There's some incredibly poignant videos showing Jordan and his father recalling the creative process they used to make the game, including a cool demonstration of how they pioneered the use of rotoscoping to give Karateka animations on a level previously unseen within the medium. Jordan's father — also an accomplished pianist — wrote the music for Karateka, and his explanations for the use of leitmotifs necessitated by the technical limitations of the Apple II are fascinating.
And then there's the games. Watching a video describing Jordan's first attempt at making a video game and then actually being able to play that build — framerate dips and all — is a remarkable experience. On their own most of the games here would be little more than curios, but presented here as they are they're a fascinating time capsule, and an enthralling window into the creative process. For anyone interested in the history of video games we can't recommend this enough.
Comments 13
Only a slight degree of shame when asking this... Does it have trophies?

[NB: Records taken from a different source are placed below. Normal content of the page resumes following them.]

| Compound | Space group | Functional | Remark | Predicted electronic band gap [eV] |
|---|---|---|---|---|
| monoclinic Mn9Cu6O20 | No. 12 | ML-hybrid DFT (HSE06) | - | 0.46 |
| tetragonal La2Ni2Tl | No. 139 | ML-hybrid DFT (HSE06) | - | 0.00 |
| rhombohedral Bi4Fe3AlO16 | No. 166 | ML-DD-r2SCANH with spin-orbit coupling | - | 1.23 |
| Ca9Be6P4N6 | C2 | ML-hybrid DFT (HSE06) | - | 1.93 |
| tetragonal In2TeO4 | No. 87 | ML-hybrid DFT (HSE06) | - | 2.01 |
| monoclinic sodium silicide (NaSi) | No. 15 | ML-hybrid DFT (HSE06) | - | 1.57 |
| orthorhombic AlAg3Cl8 | No. 43 | ML-hybrid DFT (HSE06) | - | 0.08 |
| monoclinic neodymium disilicate (Nd2Si2O7) | No. 12 | ML-PBE0 | 4f levels left out | 6.91 |
| monoclinic RhInVCo3O6 | No. 5 | ML-HSEsol | - | 1.89 |
| tetragonal PaK2F6 | No. 136 | ML-hybrid DFT (HSE06) | - | 3.04 |
| monoclinic Bi2Sn6NbF3 | No. 7 | ML-hybrid DFT (HSE06) | - | 0.09 |
| monoclinic C10H8I2N2O2Mg | No. 15 | ML-hybrid DFT (HSE06) | - | 3.20 |
| monoclinic Sc2TeSeS | No. 12 | ML-hybrid DFT (HSE06) | - | 1.25 |
| orthorhombic PdCuMnSe3 | No. 19 | ML-hybrid DFT (HSE06) | - | 0.00 |
| monoclinic CaTl2Cl4 | No. 11 | ML-hybrid DFT (HSE06) | - | 4.55 |
| Ca8Bi7SbO24(O2)4 | P1 | ML-G0W0 with spin-orbit coupling | - | 2.79 |
| trigonal GaEuSeO6 | No. 149 | ML-hybrid DFT (HSE06) | - | 2.98 |
| rhombohedral In5Tl6AuCs8 | No. 148 | ML-hybrid DFT (HSE06) | - | 0.80 |
| orthorhombic PaNa3S4 | No. 65 | ML-hybrid DFT (HSE06) | - | 2.72 |
| monoclinic YSrF5 | No. 11 | ML-hybrid DFT (HSE06) | - | 9.65 |
| CsAsSeS2 | Immm | ML-hybrid DFT (HSE06) | - | 2.04 |
| monoclinic U2O3(OH)4·5H2O | No. 5 | ML-hybrid DFT (HSE06) | - | 4.38 |
| rhombohedral HfLaSbO6 | No. 160 | ML-hybrid DFT (HSE06) | - | 5.17 |
| tetragonal ordered Ba0.5Ca0.5Si2O5 | No. 130 | ML-hybrid DFT (HSE06) | - | 6.32 |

Estimates, from a fitted model

Columns: ML-estimated band gap [eV]; ML-estimated shear modulus [gigapascals]; ML-estimated average volume per atom [Å³ per atom]; ML-estimated Debye θ [K]; ML-estimated energy of formation [eV/atom]
Sr0.25Ba0.75Cd2P2 is 1.33 32.5 25.0 273 -0.71
BaCu2GeTe4 is 0.85 18.0 29.6 193 -0.60
SnH5CN2Cl3 is 3.42 6.0 15.35 200 -0.49
Sm3Si5N9O (#57) is 3.77 96 12.20 574 -1.71
Cs2PtAs2Se5 is 1.29 8.7 31.1 136 -0.67
Sr13Sb4Se3S16 is 2.15 23.7 27.0 249 -1.79
ZnCu2SiO0.25Te3.75 is 1.28 23.6 25.4 231 -0.31
Be3Al1.99Cr0.01Si6O18 is 8.42 75 11.79 806 -3.18
Zr0.8Re0.2NF is 1.88 73 12.18 436 -2.44
LaZn3N3 is 1.49 75 13.22 440 -0.60
CsPWO6 is 3.65 38.7 15.65 319 -2.42
SnSe1.9Te0.1 is 1.09 18.3 26.3 179 -0.40
Ba0.14Cs0.86Fe2Se3 is 0.63 10.7 27.6 170 -0.79
SiCo0.8V3.2S8 is 0.43 40.9 17.22 383 -0.99
Tc0.5Mo0.5O2 is 0.41 98 10.82 567 -1.81
RbYGeSe4 is 2.23 12.8 29.5 181 -1.30
Ir1.96Pt0.04O3 is 1.73 83 10.99 357 -0.67
Ba0.99Ca0.01NaAlF6 is 10.41 27.3 13.73 360 -3.87
Mg2GeS4 is 3.15 29.9 20.5 375 -1.19
CaMg1.9Zn0.1AlN3 is 3.50 73 12.48 638 -1.14
MgCrTe3O13 is 2.60 43.1 13.20 395 -1.37
Na0.1Li0.9InS2 is 3.42 17.0 22.7 278 -1.09
MgZnSe2 is 3.37 21.1 24.3 263 -1.17
Rb3BO3 is 4.14 10.8 19.54 210 -2.14
Al2SiSe0.05Te2.95 is 1.82 15.5 29.8 203 -0.49
BaSr2As2 is 1.63 18.7 35.5 204 -1.28
CuNiGa0.16C3.84O4 is 2.25 16.5 15.00 319 -0.64
Sn0.97Cu0.03S2 is 1.99 21.1 22.7 234 -0.51
Cs4Cr3Te9 is 0.51 8.2 37.4 125 -0.68
Al2AgS3I is 3.38 14.3 25.0 212 -1.01
HgCr2S3.8O0.2 (#227) is 1.35 31.1 18.74 242 -0.79
SnSO is 2.41 37.3 17.79 314 -1.17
{"compound": "TiN(001) on BaSO4(001) (baryte structure)", "method": "ML-r²SCAN+rVV10 with HSE06 band edges", "electron barrier [eV]": 2.44}
{"compound": "film of Ir(111) on rhombohedral perovskite-type LaAlO3(11−20)", "method": "ML-r²SCAN+rVV10 with HSE06 band edges", "electron barrier [eV]": 2.13}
Output of a DFT surrogate for materials that may not exist.

RbNdSb2O7 (P4/mmm, #123) by ML-HSE => refractive index 1.8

@pumpkin_head it does. Going through the documentary timeline will not net you many though. Most are from playing the various versions of the games in some specific way.
Thanks John, this sounds like a very worthwhile project for an old dev like me and I plan on picking this up as a result.
As you say, this appears to the gold standard for preserving a games and delivers so much more than just the release code. I hope its a format and effort that inspires others to follow.!
Now that's just fascinating.
It's superb! Very similar to Atari 50 but with the more defined focus on one game and its history it's even more interesting to play/experience. I view buying games from Digital Eclipse almost like a charitable donation to game preservation, they're that good.
Apparently there are plans to do a whole series of the documentaries on classic games from Digital Eclipse.
I'm really interested to see what they produce next.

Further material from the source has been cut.